Recently, State Comptroller Thomas DiNapoli said in an interview that, “Our charge is not to look at an agency (or city) and then be a mouthpiece to say how wonderful everything is. Nor is it our role to go out of our way to find things that are wrong when they’re not there. Our charge is really to be fair, and to be objective, and to be reasoned.”
He was responding to a question posed to him as to whether or not he had been picking on Gov. Andrew Cuomo. Mr. DiNapoli, the state’s chief financial watchdog, had performed audits that shone a decidedly negative spotlight on the governor’s flagship Excelsior Tax Credit, Recharge NY and Start-Up NY economic development programs. There are further audits of Empire State Development in the offing. Although both are Democrats, Mr. DiNapoli is seen as more of an adversary than a political ally of the governor.
Therefore, the dry-eyed assessment of the status quo with regards to the discontinuation of casino funds, on page 4 of the draft audit, is greatly dissimilar from anything we have seen or are likely to see in press releases from Gov. Cuomo’s office or Niagara Falls City Hall.
“In 2013, the compact was extended to 2023. However, the compact’s section concerning the revenue sharing requirements was left unchanged. In 2017, the Nation announced that it would no longer make casino revenue payments to the State… While the Governor’s office contends that the Nation has a financial obligation to continue making these payments, an agreement has not been reached… The City’s casino revenue is an unreliable financing source.”
“As of May 31, 2017, the City had $25.4 million of casino revenue available… We estimate that by December 31, 2017, the City will have $11 million of casino revenue remaining. City officials do not anticipate receiving any additional money under the current compact.”
“(The city) will nearly deplete the remaining casino revenue by the end of the 2018 fiscal year.”
Bam. Any questions?
“City officials have not developed a plan to transition away from using casino revenue to balance the budget,” the draft audit continues, “In fact, instead of cutting back, City officials increased the amounts of casino revenue to balance the budgets in recent years.”

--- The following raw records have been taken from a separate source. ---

DFT results

crystal & symmetry & system & expt. & method & remark & result \\
\hline
KBiTi₂O₆ & Fm-3m, cubic & at 8 GPa & - & revPBE & doubtful & reciprocal of the direction-averaged inverse hole effective mass 1.340 mₑ \\
SnSi3O8 & Cmmm & - & - & DFT (PBEsol) & - & lowest zone-centre optic mode frequency (negative when imaginary) 176.9 1/cm; mean high-frequency relative permittivity 3.752 \\
sodium aluminum hydride & P4₂/nmc, tetragonal & - & - & MACE-MPA-0 (machine-learned potential) & - & lowest zone-centre optic mode frequency (negative when imaginary) -405.8 1/cm \\
paraguanajuatite (bismuth(III) selenide) & - & - & volume 28.38 Å³/atom (diffraction) & PET-OMAD-S+D3(BJ) (machine-learned potential) & - & volume per atom 26.6 Å³/atom \\
InGaNSb & Pmm2, orthorhombic & - & - & PET-OMat-S (machine-learned potential) & - & lowest zone-centre optic mode frequency (negative when imaginary) 58.45 1/cm \\
LaLuO3 & P-3m1 & - & - & DFT (PBEsol) & - & ρ_calc 8.431 g/cm^3; avg. NN distance rNN 2.302 Å; lattice parameter a 3.744 Å; length of lattice vector c 11.74 Å; avg. NN distance at the Lu site (4 neighbors) 2.215 Å \\
delta-titanium nitride & - & -0.8% uniaxial strain along [111] & unstrained TiN (Fm-3m): volume 9.51 Å³/atom (diffraction) & DFT (PBE) & - & volume per atom 9.5 Å³/atom \\
NaVO₂ & C2/m, monoclinic & - & - & DFT (PBE) & - & net magnetization 0.50 μB/atom \\
Sn₂Si₄C₅Ge & P3m1, trigonal & - & - & DFT-LDA & doubtful: it includes the strain energy of another functional's geometry & formation enthalpy 0.18 eV atom⁻¹ \\
HfNbTi₂O₈ & C2/m, monoclinic & - & - & WC & doubtful & electronic density of states near the Fermi level (within about 0.4 eV) 0.333 states/eV per atom; spin polarisation near the Fermi level 33.86 % \\
Li₄Cd₂PbSn & R-3m, rhombohedral & - & - & DFT (PBEsol) & - & electronic density of states near the Fermi level (within about 0.2 eV) 0.331 states/eV per atom \\
InGaAsSb & Pmm2, orthorhombic & -1.2% biaxial strain in the (100) plane & - & PET-MAD-S 1.6 (machine-learned potential) & - & volume per atom 28.2 Å³/atom \\
rhodium monotelluride & Fm-3m, cubic & - & RhTe (P63/mmc): volume 19.51 Å³/atom (diffraction) & DFT (PBEsol) & - & volume per atom 19.6 Å³/atom \\
Si₃Ge₂Sn & P3m1, trigonal & - & - & DFT (PBE) & - & formation enthalpy 0.10 eV atom⁻¹ \\
sodium ferrite & R-3m, rhombohedral & +1.6% uniaxial strain along [0001] & - & r2SCAN meta-GGA & - & net magnetization 1.25 μB/atom \\
α-GeTe & R3m & - & - & HSE03 & - & calculated direct gap Eg,dir 1.100 eV \\
dhcp aluminum & - & +2% biaxial strain in the (0001) plane & - & DFT (PBE) & - & (0001) out-of-plane strain -1.391 % \\
HfZr₂TaN₄ & P3m1, trigonal & -1.5% biaxial strain in the (0001) plane & - & PET-OMAD-S (machine-learned potential) & - & volume per atom 11.1 Å³/atom \\
beta-tridymite SiO2 & P63/mmc & -1.2% biaxial strain in the (0001) plane & unstrained SiO2 (high tridymite, P63/mmc): a = 5.03, c = 8.22 Å (high-temperature form), density 2.2 g/cm³ (high-temperature form) & DFT (PBEsol) & - & lattice parameter a 5.196 Å; length of lattice vector c 8.661 Å; ρ_calc 1.971 g/cm^3; avg. NN distance rNN 1.601 Å; smallest first-neighbour distance of silicon 1.600 Å; longest Si bond length in the first coordination shell 1.609 Å \\
silicon carbide & P-6m2, hexagonal & started as WC type & SiC (phase not stated): formation enthalpy -15 kcal/mol (298 K) & rev-vdW-DF2 & - & formation enthalpy 1.04 eV atom⁻¹ \\
In₃Ga₅N₄As₄ & P3m1, trigonal & -0.75% uniaxial strain along [1-100] & - & PET-MAD-S 1.6 (machine-learned potential) & - & strain energy 0.281 meV per atom; σ_uniaxial (tensile > 0) -0.675 GPa \\
B20 NiSi & P213 & -1% uniaxial strain along [001] & unstrained NiSi (B31 (MnP type), Pnma): density 5.86 g/cm³ & DFT (PBE) & - & ρ_calc 6.259 g/cm^3; avg. NN distance rNN 2.364 Å; smallest first-neighbour distance of silicon 2.364 Å; longest Si bond length in the first coordination shell 2.455 Å; avg. transverse strain εT 0.433 % \\
Sr₄As₂O & I4/mmm, tetragonal & - & - & DFT (PBE) & - & lowest zone-centre optic mode frequency (negative when imaginary) 28.50 1/cm \\
Zn₂SSe & Ima2, orthorhombic & - & - & Stillinger-Weber (force field) & - & ΔE vs. R3m order -0.715 meV per atom \\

And next, an excerpt from the draft audit that is seeing the light of day for the first time, not quoted by any other news source. A stunning indictment of the leadership of Mayor Dyster and the City Council, using blunt language rarely encountered in bureaucratic documents.
“City officials did not develop a multiyear financial plan. Had such plans been developed, City officials would have had a valuable resource that would have allowed them to make more informed financial decisions. For example, such a plan would have shown the magnitude of the impact of the loss of the casino revenue and provided a tool to assess the impact of different approaches to using the balance of the funds on hand.”
“This may have mitigated the City’s declining financial condition.”